First task is done when model.training() is called.
It completes the first task since there is no tuning (no ray tune) in that part. However, when it continue to next task I am getting these statement:

Started a local Ray instance.
And the error comes:

File “C:\Users\20212002\Anaconda3\envs\daddy\lib\site-packages\ray\tune\execution\ray_trial_executor.py”, line 573, in start_trial
return self._start_trial(trial)
File “C:\Users\20212002\Anaconda3\envs\daddy\lib\site-packages\ray\tune\execution\ray_trial_executor.py”, line 473, in _start_trial
runner = self._setup_remote_runner(trial)
File “C:\Users\20212002\Anaconda3\envs\daddy\lib\site-packages\ray\tune\execution\ray_trial_executor.py”, line 414, in _setup_remote_runner
return full_actor_class.remote(**kwargs)
File “C:\Users\20212002\Anaconda3\envs\daddy\lib\site-packages\ray\actor.py”, line 637, in remote
return actor_cls._remote(args=args, kwargs=kwargs, **updated_options)
File “C:\Users\20212002\Anaconda3\envs\daddy\lib\site-packages\ray\util\tracing\tracing_helper.py”, line 387, in _invocation_actor_class_remote_span
return method(self, args, kwargs, *_args, **_kwargs)
File “C:\Users\20212002\Anaconda3\envs\daddy\lib\site-packages\ray\actor.py”, line 844, in _remote
worker.function_actor_manager.export_actor_class(
File “C:\Users\20212002\Anaconda3\envs\daddy\lib\site-packages\ray_private\function_manager.py”, line 479, in export_actor_class
check_oversized_function(
File “C:\Users\20212002\Anaconda3\envs\daddy\lib\site-packages\ray_private\utils.py”, line 742, in check_oversized_function
raise ValueError(error)

ValueError: The actor ImplicitFunc is too large (151 MiB > FUNCTION_SIZE_ERROR_THRESHOLD=95 MiB). Check that its definition is not implicitly capturing a large array or other object in scope. Tip: use ray.put() to put large objects in the Ray object store.
This error is thrown after increasing my model size. Before increasing the model size. function size was under the defined threshold value (28MiB).

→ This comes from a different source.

Estimates from a network trained on simulations for real and hypothetical materials:

When HfZrO4(001) (P21) [ferroelectric hafnia (100)] with a GaN(10-10) (P63mc) overlayer is calculated with ML-r2SCAN+rVV10 (remark: this method failed a lab check), the work of separation per unit area is 1.72 J m-2. When RbTmO2(10-11) (R-3m) with a CrSb(0001) (P63/mmc) overlayer is calculated with ML-r2SCAN+rVV10 (remark: this method failed a lab check), the work of separation per unit area is 0.98 J m-2. When Si(111) (Fd-3m) with a HgI2(001) (P42/nmc) overlayer is calculated with ML-r2SCAN+rVV10 (remark: this method failed a lab check), the work of separation per unit area is 1.14 J m-2. When P-3m1 PtSe2(0001) on P3121 BaZnO2(0001) is calculated with ML-r2SCAN+rVV10 (remark: this method failed a lab check), the work of separation per unit area is 0.57 J m-2. We ran ML-r2SCAN+rVV10 on F-43m CdS(111)A on I41/a SrWO4(112) (remark: this method failed a lab check) and found that its work of separation per unit area is 0.70 J m-2. We ran ML-r2SCAN+rVV10 on MnGa(001) (P4/mmm) with a Ga2AsP(001) (P-4m2) [zincblende (100)] overlayer (remark: this method failed a lab check) and found that its work of separation per unit area is 2.64 J m-2. When GeO2(10-11) (P3121) with a CaTiO3(100) (Pnma) overlayer is calculated with ML-r2SCAN+rVV10 (remark: this method failed a lab check), the work of separation per unit area is 1.59 J m-2. When SiC(110) (F-43m) with a GeS2(001) (P21/c) overlayer is calculated with ML-r2SCAN+rVV10 (remark: this method failed a lab check), the work of separation per unit area is 0.89 J m-2. We ran ML-r2SCAN+rVV10 on HfO2(010) (Pbca) with a PdTe2(0001) (P-3m1) overlayer (remark: this method failed a lab check) and found that its work of separation per unit area is 0.51 J m-2. We ran ML-r2SCAN+rVV10 on Pca21 HfO2(110) on Pbca HfO2(010) (remark: this method failed a lab check) and found that its work of separation per unit area is 2.99 J m-2. When R-3m Ge4As2Te7(0001) on F-43m BeS(110) is calculated with ML-r2SCAN+rVV10 (remark: this method failed a lab check), the work of separation per unit area is 0.22 J m-2. When Ni3P(110) (I-4) with an In(110) (I4/mmm) overlayer, lattice match 2 is calculated with ML-r2SCAN+rVV10 (remark: this method failed a lab check), the work of separation per unit area is 1.89 J m-2.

I am not sure where and how the use ray.put and ray.get should be used since the network is called many places in the code.

I would like to run experiments with bigger models and any help is appreciated.
Thanks

Hey @ElifCerenGok, I found someone encountered similar issues: python - The actor ImplicitFunc is too large error - Stack Overflow

I think the problem is, the model.update_representation implicitly captured your model object, which makes Ray trying to serialize and send a very large function.

I would suggest to move your update_representation out of your model class definition, and wrap your training logic in a single trainable function. Here tune.with_parameters does the ray.put and ray.get for you, so you don’t have to move model object to object store manually.

def update_representation(model, config):
    ...

model = init_model()

tune.run(
    tune.with_parameters(update_representation, model=model),
    ...
)

Another even better solution is to initialize your model inside the tuning function:

def update_representation(config):
    model = init_model()  # create a model object / load from checkpoint
    ...

tune.run(
    update_representation,
    resources_per_trial={"cpu": 12, "gpu": 1},
    config=config
    ...
)